When I wrote about Ostrowski v Palmer (2004) 218 CLR 493 a few weeks back, I was interested by Gleeson CJ and Kirby J’s discussion of why the common law doesn’t permit Courts to take judicial notice of regulations and rules.
[3.] One of the reasons that has been given for the common law rule that courts do not take judicial notice of regulations, as they do of statutes, and that a party relying on regulations must prove them in evidence, is that, in the past, in England, there was no official publication that would give ready access to the content of regulations of the kind that existed in relation to statutes. For purposes of pleading and evidence, unless the statute pursuant to which regulations were made provided that they were to be taken to be part of the statute, and subject to considerations that might arise out of the way particular litigation was conducted, in civil litigation the making and content of regulations were treated by the common law as facts to be alleged and proved. Proof of the making and the terms of regulations established that they formed part of the law to be applied to the resolution of the case. The same applied in criminal proceedings. Regulations duly made form part of the law but, subject to any statutory provision to the contrary, in legal proceedings their existence and content must be alleged and proved by the party relying on them. (Footnotes omitted.)
I must admit that I was ignorant about the rationale for a rule that is (it turns out) intended to prevent ignorance. And yes, I do see the irony in that!
The consequence of the rule is that tendering regulations and rules is a regular occurrence in summary prosecutions. But in 21st century Australia, regulations are published and available to the public. (Even if there are still practical problems finding them.)
When the Evidence Act 2008 commences operation, section 143 will provide for courts to take judicial notice of subordinate legislation. It will also apply to orders made by the Governor-in-Council (the formal legal mechanism for proclaiming government decisions, typically recorded in the Government Gazette) and other proclamations made under legislation and published in the Government Gazette).
143. Matters of law
(1) Proof is not required about the provisions and coming into operation (in
whole or in part) of—
(a) an Act, an Imperial Act in force in Australia, a Commonwealth Act, an Act of another State or an Act or Ordinance of a Territory; or
(b) a regulation, rule or by-law made, or purporting to be made, under such an Act or Ordinance; or
(c) a proclamation or order of the Governor-General, the Governor of a State or the Administrator or Executive of a Territory made, or purporting to be made, under such an Act or Ordinance; or
(d) an instrument of a legislative character (for example, a rule of court) made, or purporting to be made, under such an Act or Ordinance, being an instrument that is required by or under a law to be published, or the making of which is required by or under a law to be notified, in any government or official gazette (by whatever name called).

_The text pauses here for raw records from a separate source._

DFT results

## WZnCd2O6 in P2_1/c, monoclinic, (010) slab, 5.5 Å thick film
HSE06 results
electron affinity: 3.6 eV

## Cu2ScY in P4/mmm, tetragonal, (110) slab, 7.0 Å thick film
r2SCAN+SOC results
E_vac − EF: 3.3 eV

## YSc2AlInN5 in C2/m
SevenNet-0 (machine-learned potential) results
volume per atom: 12 Å^3/atom

## stannite-type ZnCu2GeTe4, germanium-site lead (Pb_Ge), 1/4 substitution
LDA results
calculated energy gap between occupied and unoccupied states: 0.000 eV

## Al2NiO4 in I4_1/amd, tetragonal, aluminum-site antimony (Sb_Al), 1/8 substitution
PBEsol+DMFT results
largest paramagnetic-state d-shell local moment at long times: 1.932 Bohr magnetons
largest instantaneous d-electron local moment: 1.955 Bohr magnetons

## Sn2SrSe3 in P-3m1, trigonal, neutral selenium vacancy defect (Vac_Se) (next to 6 Sn), supercell size: 24 atoms
HSE06 results
calculated widest band gap in the vicinity of the Fermi level: 1.043 eV
calculated energy gap between occupied and unoccupied states: 1.043 eV

## CrRbI3 in C2/m, monoclinic, (100) slab, 20.4 Å thick film
HSE12 results
highest spin moment of any atom: 3.861 Bohr magnetons

## Ag4Au5Ge in P4/mmm, tetragonal, (101) slab, 8.6 Å thick film
PBEsol+D3(BJ) results
calculated band gap: 0.0 eV

## Hf2AsP in P6_3/mmc, hexagonal
PBEsol results
mean density of states in a window of roughly ±0.4 eV centred on EF: 0.237 states/eV per atom

## SrO2 in Immm, (100) surface, 10.5 Å film
HISS results
VBM depth below vacuum: 4.8 eV

## WB2 in R-3m, rhombohedral, neutral oxygen interstitial (O_i), 36-atom supercell, B-rich conditions
r2SCAN+rVV10 results
formation energy E_f: 1.0 eV

## Hg2NaRbBr6 in R-3, rhombohedral, (11-20) slab, 10.7 Å thick film
r2SCAN+D3(BJ) results
electron affinity: 4.1 eV

## wurtzite-stannite Cu2HgGeS4 in Pmn21
SG4 results
remark: doubtful: it includes the strain energy of another functional's geometry
formation energy per atom: -0.3 eV atom⁻¹

## Mn3Co, (0001) film, about 8 Å thick
PBEsol results
E_vac − EF: 5.1 eV

## TaNi5 in C2/m, (110) surface, 12.8 Å film
r2SCAN+rVV10 results
E_vac − EF: 4.9 eV

## Bi2NiO6 in Pnnm, orthorhombic, neutral nickel vacancy defect (Vac_Ni), supercell size: 36 atoms
r2SCAN results
mean density of states in a window of roughly ±0.4 eV centred on EF: 0.229 states/eV per atom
Cu₂Lu₂STe₃ (C2) was studied in r²SCAN, where its ⟨d⟩ from the Lu site to its 4 NNs equals 2.885 Å.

First-principles data

Compound	Space group	Case	Theory	Result
C10H4Cl2N4S4	P21/c	-	B3PW91	theoretical smallest valence-to-conduction band gap at the same k-point 2.663 eV
Au1 Cd1 K1 S2	P2/c	using the KAuCdSe2 cell parameters	hybrid DFT (HSE06)	theoretical smallest valence-to-conduction band gap at the same k-point 3.298 eV
C22H12Se2	P1	-	HSE06+D3(BJ)	theoretical smallest valence-to-conduction band gap at the same k-point 1.823 eV; direction-averaged hole mass m_h (harmonic mean) 1.695 mₑ
Ca1 I4 K2	I4/mmm	-	MS-B86bl	theoretical smallest valence-to-conduction band gap at the same k-point 4.373 eV
Pb3 Se4 Sn1	C2/m	at p = 3 GPa	PBE0	theoretical smallest valence-to-conduction band gap at the same k-point 0.713 eV
Ni1 Pt1 Si2 Zr2	R3m	-	DFT (PBEsol)	theoretical smallest valence-to-conduction band gap at the same k-point 1.187 eV
As2 B1 Ga2 P1	Imm2	-	SOGGA11-X	theoretical smallest valence-to-conduction band gap at the same k-point 3.176 eV
C10H6O6	C2/c	at 0.5 GPa	HISS	theoretical smallest valence-to-conduction band gap at the same k-point 3.506 eV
Computed values

Task: estimate the PBEsol (partly with r2SCAN force constants) + T-matrix and Boltzmann transport result for V on Si's site in 4H-SiC [P63mc] (4H polytype, quasi-cubic (k) Si site, charge +1, no free-carrier scattering, 1e20 defects/cm³) (remark: the same calculation in r2SCAN missed its lab check on dopants that give free carriers; the defect's scattering is probably a little low; from a small supercell, whose images affect the defect strongly).
Answer: average phonon-defect scattering rate at 2 THz 0.24 ns⁻¹, average phonon-defect scattering rate at 3 THz 1.3 ns⁻¹, average phonon-defect scattering rate at 4 THz 5.0 ns⁻¹, average phonon-defect scattering rate at 6 THz 97 ns⁻¹, average phonon-defect scattering rate at 8 THz 110 ns⁻¹ and average phonon-defect scattering rate at 12 THz 64 ns⁻¹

Calculated properties

Tb2CrN4 (P21/m) by r²SCAN → valence-band separation E_v1 − E_v2 0.43 eV
(NH₄)₂B₁₂H₁₂ (No. 202) by r²SCAN+rVV10 → valence-band separation E_v1 − E_v2 0.00 eV
Rb₃Tb₂TmTe₆ (No. 12) by r²SCAN+rVV10 → valence-band separation E_v1 − E_v2 0.00 eV
K2O2 (Cmce) by r²SCAN → valence-band separation E_v1 − E_v2 0.00 eV
Li₂AlB₅O₁₀ (No. 14) by r²SCAN → valence-band separation E_v1 − E_v2 0.00 eV
Cs₂PdCdH₆ (No. 225) by r²SCAN → valence-band separation E_v1 − E_v2 1.98 eV
CsAg5Te3 (P42/mnm) by r²SCAN+rVV10 → valence-band separation E_v1 − E_v2 0.00 eV
Hf₃O₃N₂ (No. 8) by r²SCAN → valence-band separation E_v1 − E_v2 0.20 eV
SrSnTeO6 (P-31c) by r²SCAN → valence-band separation E_v1 − E_v2 0.00 eV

(2) A judge may inform himself or herself about those matters in any way that the judge thinks fit.
(3) A reference in this section to an Act, being an Act of an Australian Parliament, includes a reference to a private Act passed by that Parliament.
Note: Section 5 of the Commonwealth Act extends the operation of the equivalent Commonwealth section to proceedings in all Australian courts.
The only practical difficulty I see with this section is the temptation for advocates to leave it to judicial officers to inform themselves of the content of regulations. Given the volume of legislation and subordinate legislation, that’s probably a bit of a gamble: it’s unlikely any individual will be familiar with every Act of Parliament, let alone all rules and regulations.
That problem is greater for proclamations found in the Government Gazette.
So, as useful as this provision will be in updating our legal processes, there will probably still be a practical need for subordinate legislation in our courts.